The answer to the question of  “When is it a good time to start implementing partitions?” is: It depends. If your queries takes more than a minute on your current hardware after optimizing your SQL code then it might be a good idea to consider it.

The stored procedures that follows support a table with 1.7 billion rows and still growing.

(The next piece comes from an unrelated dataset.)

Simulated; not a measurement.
{"formula": "SrAgMnCl6", "space_group": "P-31c", "property": "relaxed structure and formation energy", "method": {"name": "r²SCAN+U+rVV10 (U = 1.7 eV on Mn)", "program": "dft", "known_error": "On oxides and halides with a U in our tests, it missed measured formation enthalpies by 0.03 eV per atom and volumes by 2% on average. Its competing phases and elements may have used any of our builds. Put on one zero, their energies agreed within 0.13 meV per atom in nine of ten, but about one magnetic run in fifty ended in another state."}, "notes": ["A learned potential took the relaxation's first steps, and DFT finished it. No distortion of lower symmetry was looked for, except any that an order of spins or orbitals brings, so the crystal may be unstable against one.", "The hull is built from a list of measured and predicted phases of these elements, in the same method. Most of those were relaxed by a learned potential and then loosely by DFT, which in a few left the potential's cell as it was.", "The energies of the metals with a U, and of O₂, F₂ and Cl₂, each have a shift that is fitted to measured formation enthalpies.", "The states at the Fermi level are averaged over about 0.1 eV.", "Our list of phases has no other structure of this formula, so none was compared.", "r²SCAN+U+rVV10 can choose the wrong magnetic order, or give one to a crystal that really has none."], "caution": "Some of these results are doubtful; see the notes after them.", "structure": {"cell": {"a": 6.723, "c": 11.345}, "sites": [["Ag", "2b", 0, 0, 0], ["Sr", "2c", "1/3", "2/3", 0.25], ["Mn", "2d", "2/3", "1/3", 0.25], ["Cl", "12i", 0.0497, 0.3587, 0.6234]], "relaxed_in": "r²SCAN+U+rVV10 (U = 1.7 eV on Mn)", "before_relaxation": {"source": "a calculated one from the Alexandria database", "space_group": "P-31c", "cell": {"a": 6.813, "c": 11.572}, "sites": [["Ag", "2b", 0, 0, 0], ["Sr", "2c", "1/3", "2/3", 0.25], ["Mn", "2d", "2/3", "1/3", 0.25], ["Cl", "12i", 0.0553, 0.369, 0.6274]]}}, "values": {"formation_energy_eV_per_atom": -1.603, "energy_above_hull_meV_per_atom": 62, "band_gap_eV": 0.0, "states_at_fermi_level_per_eV_per_atom": 0.22, "unenhanced_sommerfeld_coefficient_mJ_per_K2_per_mol_of_atoms": 0.51, "density_g_per_cm3": 3.46, "volume_Å3_per_atom": 24.67, "magnetic_order": "ferromagnetic", "kind_of_order_is_decided_in_this_method": true, "net_moment_μB_per_formula_unit": 4.0, "dimensions_of_bonding": 3, "is_polar": false, "nearest_neighbours_Å": {"Mn–Cl": 2.46, "Ag–Cl": 2.66, "Sr–Cl": 2.88}, "neighbours": {"Ag": "6 Cl at 2.66 Å [AgCl₆ octahedron, angles 85 to 95°]", "Sr": "6 Cl at 2.88 Å [SrCl₆ octahedron, angles 78 to 97°]", "Mn": "6 Cl at 2.46 Å [MnCl₆ octahedron, angles 86 to 96°]", "Cl": "1 Mn at 2.46 Å, 1 Ag at 2.66 Å and 1 Sr at 2.88 Å"}, "shortest_distances_of_other_pairs_Å": {"Sr–Mn": 3.88}, "lowest_mixture_of_other_formulas": [{"formula": "SrCl2", "space_group": "Pnma", "share_of_atoms": 0.333, "formation_energy_eV_per_atom": -2.857, "structure_is_by_analogy": true}, {"formula": "Ag3Cl5", "space_group": "C2/m", "share_of_atoms": 0.296, "formation_energy_eV_per_atom": -0.551, "structure_is_by_analogy": true}, {"formula": "MnCl2", "space_group": "R-3m", "share_of_atoms": 0.222, "formation_energy_eV_per_atom": -1.635, "structure_is_from": "the Materials Project"}, {"formula": "MnCl3", "space_group": "P-1", "share_of_atoms": 0.148, "formation_energy_eV_per_atom": -1.253, "structure_is_by_analogy": true}], "energy_above_that_mixture_meV_per_atom": 62}, "notes_on_the_results": {"notes": ["Through its 6 Cl, Ag shares corners with 6 Sr and 6 Mn. Through its 6 Cl, Sr shares edges with 3 Mn, and corners with 6 Ag. Through its 6 Cl, Mn shares edges with 3 Sr, and corners with 6 Ag.", "The formation energy is relative to fcc Ag, fcc Sr (ferromagnetic in r²SCAN+rVV10, unlike the real metal; the moments lower that metal by about 8 meV per Sr atom), Mn's fitted energy and Cl₂'s fitted energy.", "The SrCl₂ in the mixture lies 9 meV per atom below a measured form, which is in space group Fm-3m (COD 1541509).", "The Mn ions lie on a symmetry axis and, by a rough count from the net moment, may have their d level partly filled, and no run started from a Jahn–Teller distortion that alternates from ion to ion. So r²SCAN+U+rVV10 could have missed a gap that needs such a distortion, or an order of the orbitals or charges.", "Occupations of the d shells' natural orbitals, out of 1 for each spin, with U = 1.7 eV on Mn: Mn, majority 1.00 × 3, 0.90 × 2 and minority 0.14 × 2, 0.04 × 3.", "The electrons with a U may settle in several states, and this is the lowest that a search found in this cell.", "It has no gap, as the valence and conduction bands overlap, by at least 0.24 eV.", "The crystal comes out as a metal with its U, which suits insulators: a U favours moments, and an order of charges or orbitals that would open a gap can be missed."]}, "run_times": {"relaxation_and_ground_state": ["The learned potential PET-OMat, first guess at the structure, which DFT may not use (18 atoms): 14 s on 4 vCPUs (AMD EPYC).", "r²SCAN+U+rVV10 single point, 8 runs (18 atoms, spin-polarised): from 21 s (18 k-points, light settings) to 99 s (32 k-points) on 4 vCPUs (Intel Xeon), summing to 7.8 min.", "r²SCAN+U+rVV10 single point, 13 runs (spin-polarised): from 10 s (36 atoms, 24 k-points, light settings) to 2.5 min (36 atoms, 108 k-points) on 16 vCPUs, summing to 9.6 min.", "r²SCAN+U+rVV10 search for the lowest filling of the orbitals, 3 runs (spin-polarised, light settings): from 49 s (18 atoms, 12 k-points) to 2.2 min (36 atoms, 4 k-points) on 4 vCPUs (Intel Xeon), summing to 3.9 min.", "r²SCAN+U+rVV10 relaxation, 4 runs (spin-polarised): from 17 s (18 atoms, 144 k-points, 5 steps) to 3.9 min (36 atoms, 54 k-points, 6 steps) on 16 vCPUs, summing to 9.4 min.", "r²SCAN+U+rVV10 single point with band energies, 5 runs (18 atoms, 320 k-points, spin-polarised): from 29 s (bands at 12 k-points) to 87 s (bands at 72 k-points) on 16 vCPUs (Intel Xeon), summing to 4.7 min.", "Together these used 7.1 vCPU-hours."]}}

This post address the question after the decision have been made to implement partitioning:

For this sliding windows partitioning strategy, following decisions have been made:

1) The table will be partitioned daily on the creation date
2) Each day is stored on a different filegroup and data file
3) Filegroup and data file have the following name: tablename_yyyymmdd
4) Data will be removed from the table after 28 days as well as the filegroup and data file.
5) We have decided to start loading data from 2009/07/01 only.

First of all we need to create the partitioning functions and scheme that our table will use and we need at least a few filegroups with datafiles for that.

database structure

CREATE PARTITION FUNCTION [pfnTableName](smalldatetime)
AS RANGE RIGHT
FOR VALUES (‘2009/07/01’, ‘2009/07/02′,’2009/12/2020’)

What’s important to notice here is that the partition will use a “RANGE RIGHT” function. The dates are just boundaries and the partitions will start from these dates on the right so everything bigger than 2009/07/01 will be the partition No2. What’s partition No1 then? It’s everything else that’s before ‘2009/07/01’.  We will see that with the partition scheme below

CREATE PARTITION SCHEME [pschTableName]
AS PARTITION [fnSmartSearchAssignments]
TO ([PRIMARY], [tablename_20090701],[tablename_20090702], [PRIMARY])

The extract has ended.